-- AIM OF THE EXERCISE --
Output the whole listing again, exactly as it reads.

-- GIVEN INFORMATION --
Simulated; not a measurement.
{"formula": "RbBiF6", "space_group": "R-3", "property": "Bader charges", "method": {"name": "r²SCAN, with Bader's analysis of the density", "program": "our DFT code", "known_error": "In our tests on over 100 crystals, our DFT code's and VASP's mean charges of an element differed by 0.01 e in the median, and by about 0.3 e at most, in perchlorates, where our DFT code's match a calculation with all the electrons."}, "notes": ["A Bader charge is not an oxidation state: in a salt it's usually smaller, and in an alloy it also counts how the atoms share the space.", "Our own script averages the atoms' charges, and gives any maximum of the density on a bond between two like atoms of a non-metal or metalloid to those atoms.", "The values leave out spin–orbit coupling.", "The remaining notes are on the crystal's structure and ground state.", "The gap of a halide in r²SCAN is typically 25 to 35% too narrow, by our tests."], "values": {"mean_charges_e": {"Rb": 0.94, "Bi": 3.01, "F": -0.66}, "mean_basin_volumes_Å3": {"Rb": 25.6, "Bi": 11.6, "F": 16.1}}, "structure": {"cell": {"a": 7.713, "c": 7.796}, "sites": [["Rb", "3a", 0, 0, 0], ["Bi", "3b", 0, 0, 0.5], ["F", "18f", 0.0551, 0.2301, 0.6543]], "relaxed_in": "r²SCAN", "starting_structure": "a calculated one from the Materials Project"}, "ground_state": {"method": "r²SCAN", "program": "our DFT code", "energy_above_hull_meV_per_atom": 0, "magnetic_order": "none"}, "run_times": {"this_property": ["Our DFT code, r²SCAN single point with Bader charges (8 atoms, 275 k-points): 7 s on 4 vCPUs (AMD EPYC)."]}}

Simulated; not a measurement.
{"formula": "Sr3Mg2Au4", "space_group": "C2/m", "property": "electric field gradients and quadrupole couplings", "method": {"name": "r²SCAN", "program": "dft", "known_error": "In our tests on 74 crystals, 83 quadrupole couplings of various elements lay typically 10% from the measured ones, and within 25% four times in five, though small ones can be far off."}, "notes": ["The gradients are for atoms at rest. Vzz is the tensor's principal value of largest size. A coupling is the size of eQVzz/h, for the isotope's tabulated quadrupole moment Q (Stone, IAEA, INDC(NDS)-0833, 2021). A site's number counts its element's sites in the structure's order. The gradients are calculated with harder PAW data than usual, which can change the gradients at elements other than Au by about a tenth.", "Spin–orbit coupling is left out, which can move the gradients at and beside Au. In our tests it moved some heavy elements' by next to nothing, and Bi's in Bi₂Se₃ by over half."], "caution": "Some of these results are doubtful; see the notes after them.", "values": {"sites": {"Sr1": {"Vzz_1e21_V_per_m2": -1.94, "asymmetry": 0.63, "isotope": "87Sr", "quadrupole_coupling_size_MHz": 14.3, "highest_NQR_line_MHz": 2.31}, "Sr2": {"Vzz_1e21_V_per_m2": 3.44, "asymmetry": 0.14, "isotope": "87Sr", "quadrupole_coupling_size_MHz": 25.4, "highest_NQR_line_MHz": 4.22}, "Mg": {"Vzz_1e21_V_per_m2": -0.48, "asymmetry": 0.89, "isotope": "25Mg", "quadrupole_coupling_size_MHz": 2.32, "highest_NQR_line_MHz": 0.626}}}, "structure": {"cell": {"a": 12.34, "b": 4.52, "c": 9.294, "beta": 113.9}, "sites": [["Sr", "2a", 0, 0, 0], ["Sr", "4i", 0.3745, 0, 0.2963], ["Mg", "4i", 0.3203, 0, 0.6482], ["Au", "4i", 0.086, 0, 0.4234], ["Au", "4i", 0.286, 0, 0.9253]], "relaxed_in": "r²SCAN", "starting_structure": "a calculated one from the Alexandria database"}, "ground_state": {"method": "r²SCAN", "program": "dft", "energy_above_hull_meV_per_atom": 34, "magnetic_order": "none"}, "notes_on_the_results": {"notes": ["By Löwdin's projections, Au1's d orbitals hold 9.76 electrons, and dxy + dx²−y² − (dxz + dyz)/2 − dz² is 0.00, with z along the axis of Vzz; Au2's d orbitals hold 9.74 electrons, and dxy + dx²−y² − (dxz + dyz)/2 − dz² is 0.00, with z along the axis of Vzz. These counts move charge from anions to cations, so they compare only between sites with like neighbours, and to about 0.03 electron. A positive imbalance makes Vzz more positive, but uneven p orbitals, which aren't counted, often outweigh it.", "At Sr1, Sr2 and Mg, a coarser mesh of k-points may change the gradient by up to a quarter, or by 0.04 × 10²¹ V/m² where it is small.", "Where the asymmetry is near 1, Vzz's sign and axis say little."]}, "run_times": {"this_property": ["r²SCAN single point with electric field gradients, 2 runs (9 atoms, 800 eV cutoff): 45 s (864 k-points) and 85 s (1,728 k-points) on 16 vCPUs (AMD EPYC).", "r²SCAN single point (9 atoms, 432 k-points): 19 s on 16 vCPUs (AMD EPYC).", "Together these used 40 vCPU-minutes."]}}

-- WRITTEN ANSWER --
Simulated; not a measurement.
{"formula": "RbBiF6", "space_group": "R-3", "property": "Bader charges", "method": {"name": "r²SCAN, with Bader's analysis of the density", "program": "our DFT code", "known_error": "In our tests on over 100 crystals, our DFT code's and VASP's mean charges of an element differed by 0.01 e in the median, and by about 0.3 e at most, in perchlorates, where our DFT code's match a calculation with all the electrons."}, "notes": ["A Bader charge is not an oxidation state: in a salt it's usually smaller, and in an alloy it also counts how the atoms share the space.", "Our own script averages the atoms' charges, and gives any maximum of the density on a bond between two like atoms of a non-metal or metalloid to those atoms.", "The values leave out spin–orbit coupling.", "The remaining notes are on the crystal's structure and ground state.", "The gap of a halide in r²SCAN is typically 25 to 35% too narrow, by our tests."], "values": {"mean_charges_e": {"Rb": 0.94, "Bi": 3.01, "F": -0.66}, "mean_basin_volumes_Å3": {"Rb": 25.6, "Bi": 11.6, "F": 16.1}}, "structure": {"cell": {"a": 7.713, "c": 7.796}, "sites": [["Rb", "3a", 0, 0, 0], ["Bi", "3b", 0, 0, 0.5], ["F", "18f", 0.0551, 0.2301, 0.6543]], "relaxed_in": "r²SCAN", "starting_structure": "a calculated one from the Materials Project"}, "ground_state": {"method": "r²SCAN", "program": "our DFT code", "energy_above_hull_meV_per_atom": 0, "magnetic_order": "none"}, "run_times": {"this_property": ["Our DFT code, r²SCAN single point with Bader charges (8 atoms, 275 k-points): 7 s on 4 vCPUs (AMD EPYC)."]}}

Simulated; not a measurement.
{"formula": "Sr3Mg2Au4", "space_group": "C2/m", "property": "electric field gradients and quadrupole couplings", "method": {"name": "r²SCAN", "program": "dft", "known_error": "In our tests on 74 crystals, 83 quadrupole couplings of various elements lay typically 10% from the measured ones, and within 25% four times in five, though small ones can be far off."}, "notes": ["The gradients are for atoms at rest. Vzz is the tensor's principal value of largest size. A coupling is the size of eQVzz/h, for the isotope's tabulated quadrupole moment Q (Stone, IAEA, INDC(NDS)-0833, 2021). A site's number counts its element's sites in the structure's order. The gradients are calculated with harder PAW data than usual, which can change the gradients at elements other than Au by about a tenth.", "Spin–orbit coupling is left out, which can move the gradients at and beside Au. In our tests it moved some heavy elements' by next to nothing, and Bi's in Bi₂Se₃ by over half."], "caution": "Some of these results are doubtful; see the notes after them.", "values": {"sites": {"Sr1": {"Vzz_1e21_V_per_m2": -1.94, "asymmetry": 0.63, "isotope": "87Sr", "quadrupole_coupling_size_MHz": 14.3, "highest_NQR_line_MHz": 2.31}, "Sr2": {"Vzz_1e21_V_per_m2": 3.44, "asymmetry": 0.14, "isotope": "87Sr", "quadrupole_coupling_size_MHz": 25.4, "highest_NQR_line_MHz": 4.22}, "Mg": {"Vzz_1e21_V_per_m2": -0.48, "asymmetry": 0.89, "isotope": "25Mg", "quadrupole_coupling_size_MHz": 2.32, "highest_NQR_line_MHz": 0.626}}}, "structure": {"cell": {"a": 12.34, "b": 4.52, "c": 9.294, "beta": 113.9}, "sites": [["Sr", "2a", 0, 0, 0], ["Sr", "4i", 0.3745, 0, 0.2963], ["Mg", "4i", 0.3203, 0, 0.6482], ["Au", "4i", 0.086, 0, 0.4234], ["Au", "4i", 0.286, 0, 0.9253]], "relaxed_in": "r²SCAN", "starting_structure": "a calculated one from the Alexandria database"}, "ground_state": {"method": "r²SCAN", "program": "dft", "energy_above_hull_meV_per_atom": 34, "magnetic_order": "none"}, "notes_on_the_results": {"notes": ["By Löwdin's projections, Au1's d orbitals hold 9.76 electrons, and dxy + dx²−y² − (dxz + dyz)/2 − dz² is 0.00, with z along the axis of Vzz; Au2's d orbitals hold 9.74 electrons, and dxy + dx²−y² − (dxz + dyz)/2 − dz² is 0.00, with z along the axis of Vzz. These counts move charge from anions to cations, so they compare only between sites with like neighbours, and to about 0.03 electron. A positive imbalance makes Vzz more positive, but uneven p orbitals, which aren't counted, often outweigh it.", "At Sr1, Sr2 and Mg, a coarser mesh of k-points may change the gradient by up to a quarter, or by 0.04 × 10²¹ V/m² where it is small.", "Where the asymmetry is near 1, Vzz's sign and axis say little."]}, "run_times": {"this_property": ["r²SCAN single point with electric field gradients, 2 runs (9 atoms, 800 eV cutoff): 45 s (864 k-points) and 85 s (1,728 k-points) on 16 vCPUs (AMD EPYC).", "r²SCAN single point (9 atoms, 432 k-points): 19 s on 16 vCPUs (AMD EPYC).", "Together these used 40 vCPU-minutes."]}}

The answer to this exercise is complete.